In summary these teachers seemed to have weakly developed concepts of probability and showed a reliance on prior beliefs. They preferred the questions to do with everyday life. They tended to see things in terms of the representative heuristic. With randomness they looked for spread across a range of variables and did not seem to believe that order or pattern were likely to be associated with random events.

Averages
The teachers’ initial responses to the term ‘average’ were explored through the questions ‘what is average?’, ‘what comes to mind when you think of average?’ and ‘is there a distinction between how average is used in everyday life and in mathematics?’ Most noticeable about the responses was the variety of terms and ideas used when discussing ‘average’. These included; mean, median, middle, middle-ish, middle of the road, in between, overall balance, typical, normal, ordinary, moderate, and representative value.
Over seventy percent of the group indicated they interpreted average in a general or everyday sense. In addition, over sixty percent of them indicated that notions of ‘in-between, normal or middle-ish’ were central to their everyday views of average.

Half of the teachers referred to different kinds of averages—mathematical and everyday averages. The difference between them appeared to be related to accuracy and preciseness. Mathematical averages were based on algorithms while everyday averages were noted for their vagueness and were considered more like estimates. While these people distinguished between mathematical and everyday notions of average some saw the distinction in terms of the different measures of central tendency. For example, one said, mathematically speaking the average is the mean but in an everyday sense it is more about the mode and another said, in teaching mathematics average is more the mean but in everyday life it is roughly the middle of the bunch.

[EXERCISE PROMPT]
Using the passage on teachers' ideas of probability and average, explain in one to three sentences why the difference between mathematical and everyday averages appeared to be related to "accuracy and preciseness".

[EXTRACTED DATA]

# Output of a DFT surrogate for known or invented materials

ML-r²SCAN+rVV10 run on Ta(110) deposited on cubic perovskite-structured KMgF3(110) finished: separation between the metal and substrate slabs = 2.00 Å
ML-DFT (r2SCAN) run on BaCa2Ga2 (C2/m) finished: elastic stiffness constant C44 = 18.0 GPa
ML-DFT (r2SCAN) run on SrLa3Au4 (I4/mmm) finished: Debye velocity = 1.62 km s⁻¹
ML-DFT (r2SCAN) run on La2TmPdN (P4/mmm) finished: bulk modulus under hydrostatic loading = 86 GPa
ML-DFT (r2SCAN) run on Sr2MgPt3Al4 (P-4m2) finished: fraction of incident sunlight absorbed by an opaque specimen = 30.3 %
ML-DFT (r2SCAN) run on Y2IrSn6 (Amm2) finished: optical dielectric constant (imaginary part, 633 nm) = 20.8
ML-DFT (r2SCAN) run on Mg5As3 (Pnma) finished: average imaginary part of the interband relative permittivity (800–2500 nm) = 6.7
ML-DFT (r2SCAN) run on Ta8W2Co (C2/m) finished: energy width ΔE of the hyperbolic window = 0.000 eV
ML-r²SCAN+rVV10 run on monoclinic TaTe2(20-1) with an orthorhombic ScSi(001) overlayer finished: work function of ScSi minus that of TaTe2 = -1.33 eV
ML-DFT (r2SCAN) run on GaPt7N16 (R-3) finished: cohesive energy Ec = 4.50 eV atom⁻¹
ML-r²SCAN with HSE06 band edges run on Ag2BeSnS4 (I-4), interstitial hydrogen (H_i), growth conditions giving the lowest defect formation energy (remark: further charges may be stable) finished: ΔEf(q = +1) with the Fermi energy at the VBM = 0.25 eV
ML-r²SCAN shifted to the HSE06 gap run on Pb5(PO4)3Br (P63/m) finished: n∞ = 2.03
ML-r²SCAN+rVV10 run on TaF (R-3m) finished: real part of the relative permittivity at 633 nm = 11.7
ML-r²SCAN + spin-orbit coupling run on Cs7Li3ZnSb2As2 (C2/c) finished: Eg (r2SCAN+SOC) = 1.18 eV
ML-r²SCAN+U shifted to the HSE06 gap run on Fe2GaO4 (I-4m2) finished: no(589 nm) = 1.96
ML-DFT (r2SCAN) run on C8H17NO8 (P-1), at 300 K finished: volumetric specific heat at constant volume = 2.02 MJ/(m³ K)
ML-DFT (r2SCAN) run on Mo4AgGaC2 (P63/mmc) finished: ε″ (interband, 0.5 eV) = 60
ML-DFT (r2SCAN) run on Pr2RhPt3 (R-3m) finished: electrical resistivity times electron mean free path (ρ·λ) for transport along the best axis = 14.3 ×10⁻¹⁶ Ω m²
ML-r²SCAN+U run on BaFe3O(VO4)3 (I-42d) finished: energy separation to the next valence band of the same spin = 0.002 eV
ML-DFT (r2SCAN) run on YHg2MoO6 (R-3m) finished: cohesive energy Ec = 4.61 eV atom⁻¹
ML-DFT (r2SCAN) run on NbZn12 (Im-3) finished: density of states at the Fermi level = 0.280 per eV per atom
ML-DFT (r2SCAN) run on MgAlN (Pnma) finished: ε″ (interband, 1 eV) = 10.4
ML-DFT (r2SCAN) run on Pt6InAs (P4/mmm) finished: daylight transmission at 10 nm thickness = 11.2 %
ML-r²SCAN+rVV10 run on Sr2TiGa (R3m) finished: ε″ (interband, 3 eV) = 6.06
ML-r²SCAN+rVV10 run on IrOsSbTeS2 (P21) finished: elastic stiffness constant C13 = 80 GPa
ML-DFT (r2SCAN) run on Mg4CoAgIn2 (P-6m2) finished: unscreened free-carrier plasma energy ħω_p = 3.76 eV
ML-DFT (r2SCAN) run on Mg2Pd8Te (Immm) finished: ε″ (interband, 0.75 eV) = 45.4
ML-r²SCAN+U run on CoBi2O6 (P-31m) finished: volume dependence of the magnetic moment, ∂ln m/∂ln V = 0.14
ML-DFT (r2SCAN) run on V4ZnThN2 (P-6m2) finished: ε″ (interband, 1.5 eV) = 31.1
ML-DFT (r2SCAN) run on HfTiS2O2 (C2), (11-2) surface finished: scalar surface stress ½ Tr f (positive if tensile) = 1.37 N/m
ML-DFT (r2SCAN) run on SrYNi2As2 (P-3m1) finished: 450 nm reflectance = 30.6 %
ML-DFT (r2SCAN) run on YTaIr2Bi2 (Pmn21) finished: r2SCAN gap without SOC = 0.58 eV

[COMPLETED TASK]
Mathematical averages were based on algorithms. Everyday averages, by contrast, were noted for their vagueness and were considered more like estimates.